Open XuMengyaAmy opened 3 years ago
We also noticed this problem before. It looks like precision rather than recall. However, such an implementation is directly adopted from the previous popular methods (iterative message passing and Neural MOTIFS), so we have to use the same calculation for fair comparisons.
Thanks for your reply. However, from my understanding, it did not look like precision or recall. Because for Precision and Recall, each class needs to calculate its Precision and Recall separately. It's just a simple Accuracy calculation. Are you able to provide mAP, AUC, True Recall calculation code, and results by using sklearn.metrics.average_precision_score and sklearn.metrics.precision_recall_curve function by passing proper y_true and y_score?

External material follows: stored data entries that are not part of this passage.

First-principles data

CsPbBrCl2 in P4/mmm, +2.25% uniaxial strain along [001] by PBEsol -> avg. transverse strain ε$_T$ -0.229 %
CdI2-type tin diselenide, +0.5% uniaxial strain along [1-100] by PBE+D3(BJ) -> avg. transverse strain ε$_T$ -0.156 %
Si$_3$Ge$_2$Sn in P3m1, +0.5% uniaxial strain along [0001] by PBE -> avg. transverse strain ε$_T$ -0.094 %
ferroelectric lithium tantalate in R3c, +2% uniaxial strain along [11-20] by PBEsol -> avg. transverse strain ε$_T$ -0.374 %
Ti3Co3GeSi2 in P-62m, +2% uniaxial strain along [1-100] by PBE -> avg. transverse strain ε$_T$ -0.569 %
InGa2AlO6 in R3, +1.5% uniaxial strain along [0001] by PBEsol -> avg. transverse strain ε$_T$ -0.316 %
SrPbNb2O6 in P4/mmm, +1% uniaxial strain along [001] by PBE -> avg. transverse strain ε$_T$ -0.250 %
Ba$_3$Ru$_2$O$_7$ in I4/mmm, -1% uniaxial strain along [001] by PBEsol -> avg. transverse strain ε$_T$ 0.604 %
ordered Ta$_{0.5}$Nb$_{0.5}$N in P$\bar{6}$, -3% uniaxial strain along [0001] by PBE -> avg. transverse strain ε$_T$ 0.627 %
Li$_2$TaNbO$_6$ in R$\bar{3}$, -1.5% uniaxial strain along [11-20] by PBE -> avg. transverse strain ε$_T$ 0.332 %
CoCO$_3$ (cobalt carbonate) in R$\bar{3}$c, -1.5% uniaxial strain along [0001] by PBE -> avg. transverse strain ε$_T$ 0.325 %
MgLa$_6$Al in P4/mmm, +2% uniaxial strain along [001] by PBEsol -> avg. transverse strain ε$_T$ -0.610 %
MgHg$_2$Te$_3$ in I$\bar{4}$m2, -0.8% uniaxial strain along [110] by PBEsol -> avg. transverse strain ε$_T$ 0.332 %
TiNbCo$_6$ in P4/mmm, +2% uniaxial strain along [001] by PBEsol -> avg. transverse strain ε$_T$ -0.673 %
NaAgO in I4/mmm, +2% uniaxial strain along [001] by PBE -> avg. transverse strain ε$_T$ -0.340 %
VHfCN in R3m, +1% uniaxial strain along [1-100] by PBEsol -> avg. transverse strain ε$_T$ -0.234 %
WSiC$_2$ in P6$_3$mc, -3% uniaxial strain along [11-20] by PBE -> avg. transverse strain ε$_T$ 0.697 %
Fe$_7$Co$_4$Ni$_3$ in P4/mmm, -1% uniaxial strain along [001] by PBE -> avg. transverse strain ε$_T$ 0.500 %
CaMg$_2$Bi$_2$ in P$\bar{3}$m1, -3% uniaxial strain along [11-20] by PBEsol -> avg. transverse strain ε$_T$ 0.844 %
Li$_2$MnTa$_3$O$_8$ in R3m, +1% uniaxial strain along [0001] by PBEsol -> avg. transverse strain ε$_T$ -0.238 %
Cu2InAlO4 in P-6m2, +1% uniaxial strain along [0001] by PBEsol -> avg. transverse strain ε$_T$ -0.376 %
ordered Sn$_{1.5}$Ge$_{0.5}$C in I$\bar{4}$m2, -1% uniaxial strain along [110] by PBEsol -> avg. transverse strain ε$_T$ 0.346 %
CrWN$_2$ in P$\bar{3}$m1, -2% uniaxial strain along [0001] by PBEsol (remark: doubtful) -> avg. transverse strain ε$_T$ 0.554 %
KTiPCl in R3m, -3% uniaxial strain along [0001] by PBEsol -> avg. transverse strain ε$_T$ 0.978 %
ordered Sc$_{0.5}$In$_{0.5}$N in R$\bar{3}$m, -2.25% uniaxial strain along [0001] by PBEsol -> avg. transverse strain ε$_T$ 0.490 %
Zn5S3Se2 in R3m, -1.2% uniaxial strain along [1-100] by LDA -> avg. transverse strain ε$_T$ 0.366 %
Ti$_5$Al$_2$C$_3$ MAX phase, -1% uniaxial strain along [1-100] by PBEsol -> avg. transverse strain ε$_T$ 0.194 %
Li$_2$Co$_3$TaO$_8$ in R$\bar{3}$m, +2% uniaxial strain along [0001] by PBEsol -> avg. transverse strain ε$_T$ -0.483 %
Nb3VSe6 in P6322, +2.25% uniaxial strain along [1-100] by PBEsol -> avg. transverse strain ε$_T$ -0.527 %
NiZnTi2O6 in R3, -3% uniaxial strain along [1-100] by PBEsol -> avg. transverse strain ε$_T$ 1.074 %
Sn3Si in P3m1, -0.75% uniaxial strain along [0001] by PBEsol -> avg. transverse strain ε$_T$ 0.149 %
hexagonal WVS2Se2 in P-6m2, uniaxial strain ε = +1% along [1-100] by PBE+D3(BJ) -> avg. transverse strain ε$_T$ -0.190 %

sorry, i'm no longer working on this project for a long time. You can add the corresponding code at https://github.com/KaihuaTang/Scene-Graph-Benchmark.pytorch/blob/master/maskrcnn_benchmark/data/datasets/evaluation/vg/vg_eval.py
❓ Questions and Help
Hi, thanks for your work. You highlight the importance of the metrics used. However, I have confusion about how you calculate the SGRecall in Scene-Graph Benchmark/maskrcnn_benchmark/data/datasets/evaluation/vg/sgg_eval,py. rec_i = float(len(match)) / float(gt_rels.shape[0])
when focus on relationship prediction (-precls-exmp), you did not calculate the recall for the specific relationship class. I feel the recall is more like Accuracy calculation. For Precision and Recall, each class needs to calculate its Precision and Recall separately (Recall = TP/ (TP+FN)). Did I miss anything? Thanks for your help!
Mengya Xu